▸ TASK OBJECTIVE
Please decide whether each statement below agrees with the R script on categorical predictors, answering yes or no and quoting the deciding words of the script. (a) In the cystfibr data, sex is coded 0 for female and 1 for male. (b) The script says the effect of type can be assessed with a t-test. (c) In the two-dummy-variable model, "bc" serves as the baseline category.

▸ STUDY TEXT
### Rscript for categorical predictors

##########################
### dichotomous variable #
##########################

library(ISwR)
data(cystfibr)
names(cystfibr)
attach(cystfibr)
sex
# 0=male, 1=female

# exploratory plot of pemax (maximum experitory pressure vs age and gender)
# do you think the effect of gender is significant?
plot(pemax ~ age, pch=sex+1, col=sex+1)
legend(x=7,y=195,legend=c("male","female"),pch=c(1,2),col=c(1,2))

# sex is already coded with 0's and 1's
# we don't have to construct a dummy variable
m1 <- lm(pemax ~ age + sex)
summary(m1)
alpha.hat <- m1$coef[1]
beta.hat <- m1$coef[2]
gamma.hat <- m1$coef[3]
plot(pemax ~ age, pch=sex+1, col=sex+1)
legend(x=7,y=195,legend=c("male","female"),pch=c(1,2),col=c(1,2))
abline(alpha.hat,beta.hat,col=1,lwd=2)
abline(alpha.hat+gamma.hat,beta.hat,col=2,lwd=2)

# is the effect of sex significant?
# see p-value in summary(lm), or do incremental F-test:
m0 <- lm(pemax~age)
m1 <- lm(pemax~age+sex)
anova(m0,m1)



#########################
### polytomous variable #
#########################

library(car)
data(Duncan)
attach(Duncan)

pairs(Duncan[2:4],col=unclass(type),pch=unclass(type), main="",lower.panel=NULL)
legend(x=0.13,y=.57,legend=c("bc","prof","wc"),col=c(1,2,3),pch=c(1,2,3))

# the following does not work. why?
bc <- (type=="bc")*1
prof <- (type=="prof")*1
wc <- (type=="wc")*1
m1 <- lm(prestige ~ education + income + bc + prof + wc)
summary(m1)

# we must use only two dummy variables
# let's use "bc" as the baseline category

m1 <- lm(prestige ~ education + income + prof + wc)
summary(m1)

# a quicker way:
m1 <- lm(prestige ~ education + income + type)
summary(m1)

# is the effect of type significant?
# we can no longer assess this via a t-test; must use the F-test (anova)
m0 <- lm(prestige ~ education + income)
m1 <- lm(prestige ~ education + income + type)
anova(m0,m1)

# what do the p-values in 'summary(lm())' mean?
# compute p-value for prof:
m0 <- lm(prestige ~ education + income + wc)
m1 <- lm(prestige ~ education + income + prof + wc)
anova(m0,m1)


#############################
### Model with interactions #
#############################

m1 <- lm(prestige ~ education + income + type + education*type + income*type)
summary(m1)

# or less typing (R automatically includes the main effects)
m1 <- lm(prestige ~ education*type + income*type)
summary(m1)

# first test for interaction effects

# test interaction between income and type:
m0 <- lm(prestige ~ education + income + type + education*type)
m1 <- lm(prestige ~ education + income + type + education*type + income*type)
anova(m0,m1)
# this interaction is not significant.

# test interaction between education and type:
m0 <- lm(prestige ~ education + income + type + income*type)
m1 <- lm(prestige ~ education + income + type + education*type + income*type)
anova(m0,m1)
# this interaction is not significant.

# since interactions were not significant, 
# we now test for main effects

# test for effect of education, 
# assuming that there are no interaction terms involving education:
m0 <- lm(prestige ~ income + type + income*type)
m1 <- lm(prestige ~ education + income + type + income*type)
anova(m0,m1)
# this effect is significant.

# test for effect of income,
# assuming that there are no interaction terms involving income:
m0 <- lm(prestige ~ education + type + education*type)
m1 <- lm(prestige ~ education + income + type + education*type)
anova(m0,m1)
# this effect is significant.

# test for effect of type,
# assuming that there are no interaction terms involving type:
m0 <- lm(prestige ~ education + income)
m1 <- lm(prestige ~ education + income + type)
anova(m0,m1)
# this effect is significant.

▸ THE DATA
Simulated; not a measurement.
{"formula": "CeGdO2S", "space_group": "P3m1", "property": "electric field gradients and quadrupole couplings", "method": {"name": "r²SCAN", "program": "dft", "known_error": "In our tests on 74 crystals, none a known magnet or with a U, 83 quadrupole couplings lay typically 10% from the measured ones, but small ones can be far off, and in four salts with nearly degenerate d orbitals Fe's Mössbauer splittings were mostly 1.6 to 3 times too large."}, "notes": ["The gradients are for atoms at rest. Vzz is the tensor's principal value of largest size. A coupling is the size of eQVzz/h, for the isotope's tabulated quadrupole moment Q (Stone, IAEA, INDC(NDS)-0833, 2021). A site's number counts its element's sites in the structure's order.", "Spin–orbit coupling is left out, which can move the gradients at and beside Ce and Gd. In our tests it moved some heavy elements' by next to nothing, and Bi's in Bi₂Se₃ by over half.", "The gradient at Gd is less sure than the known error says: in our tests on three metals, Gd's was 0.4 to 1.6 times the measured one.", "The gradients are those of the magnetic state, whose order, uneven filling of the orbitals or slight distortion can give a site a gradient or an asymmetry that the structure's symmetry forbids. Where it makes a site's atoms differ, the largest is given. An NQR line leaves out the hyperfine field of that order, which would split it.", "The remaining notes are on the crystal's structure and ground state.", "r²SCAN leaves the 4f electron of trivalent Ce at the Fermi level, which can make an insulator a metal. A partly filled 4f shell has several states in r²SCAN, and a calculation can end in one that is up to 0.1 eV per atom above the lowest.", "Beside the open 4f shell of trivalent Ce, Eu or Yb, the gap in r²SCAN usually opens at the 4f levels, and was 4 to 8 times too narrow in our tests on five oxides.", "r²SCAN can choose the wrong magnetic order, or give one to a crystal that really has none."], "caution": "The crystal's structure or ground state is in some doubt; see the notes after the results.", "values": {"sites": {"Ce": {"Vzz_1e21_V_per_m2": null}, "Gd": {"Vzz_1e21_V_per_m2": 0.97, "asymmetry": 0.0, "isotope": "155Gd", "quadrupole_coupling_size_MHz": 29.9, "highest_NQR_line_MHz": 15.0}, "O1": {"Vzz_1e21_V_per_m2": -1.83, "asymmetry": 0.0, "Vzz_axis": "along c (towards a neighbouring Ce)", "isotope": "17O", "quadrupole_coupling_size_MHz": 1.13, "highest_NQR_line_MHz": 0.339}, "O2": {"Vzz_1e21_V_per_m2": -0.79, "asymmetry": 0.0, "Vzz_axis": "along c (towards a neighbouring Gd)", "isotope": "17O", "quadrupole_coupling_size_MHz": 0.491, "highest_NQR_line_MHz": 0.147}, "S": {"Vzz_1e21_V_per_m2": 1.27, "asymmetry": 0.0, "isotope": "33S", "quadrupole_coupling_size_MHz": 2.12, "highest_NQR_line_MHz": 1.06}}}, "structure": {"cell": {"a": 3.926, "c": 6.774}, "sites": [["Ce", "1a", 0, 0, 0], ["Gd", "1b", "1/3", "2/3", 0.4369], ["O", "1a", 0, 0, 0.3541], ["O", "1b", "1/3", "2/3", 0.0969], ["S", "1c", "2/3", "1/3", 0.7125]], "relaxed_in": "r²SCAN", "starting_structure": "a calculated one from the Open Quantum Materials Database"}, "ground_state": {"method": "r²SCAN", "program": "dft", "energy_above_hull_meV_per_atom": 10, "magnetic_order": "ferrimagnetic", "kind_of_order_is_decided_in_this_method": false}, "notes_on_the_results": {"notes": ["In 10²¹ V/m², Vzz comes out as +4.55 (asymmetry 0.00) at Ce. That isn't given as a value, since the f shell may be partly filled, and this calculation can't be relied on for which of its orbitals are filled.", "By Löwdin's projections, O1's p orbital along the axis of Vzz holds 1.67 electrons, and the two across it 1.64 each on average; O2's p orbital along the axis of Vzz holds 1.65 electrons, and the two across it 1.63 each on average. These counts move charge from anions to cations, so they compare only between sites with like neighbours, and to about 0.03 electron. In our tests an imbalance of under 0.2 electron followed the gradient poorly.", "The remaining notes are on the crystal's structure and ground state.", "The magnetic order is undecided, since the lowest states are too close to rank with confidence.", "The gap depends on the order: in r²SCAN and on the same k-points, another state, with opposed spins and no net moment, has a gap that is 0.13 eV wider."]}, "run_times": {"this_property": ["r²SCAN single point with electric field gradients (5 atoms, 576 k-points, spin-polarised): 68 s on 4 vCPUs (Intel Xeon).", "r²SCAN single point (5 atoms, 576 k-points, spin-polarised): 2.5 min on 4 vCPUs (Intel Xeon).", "Together these used 14 vCPU-minutes."]}}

▸ EXERCISE SOLUTION
(a) No: "# 0=male, 1=female"
(b) No: "we can no longer assess this via a t-test; must use the F-test (anova)"
(c) Yes: "let's use "bc" as the baseline category"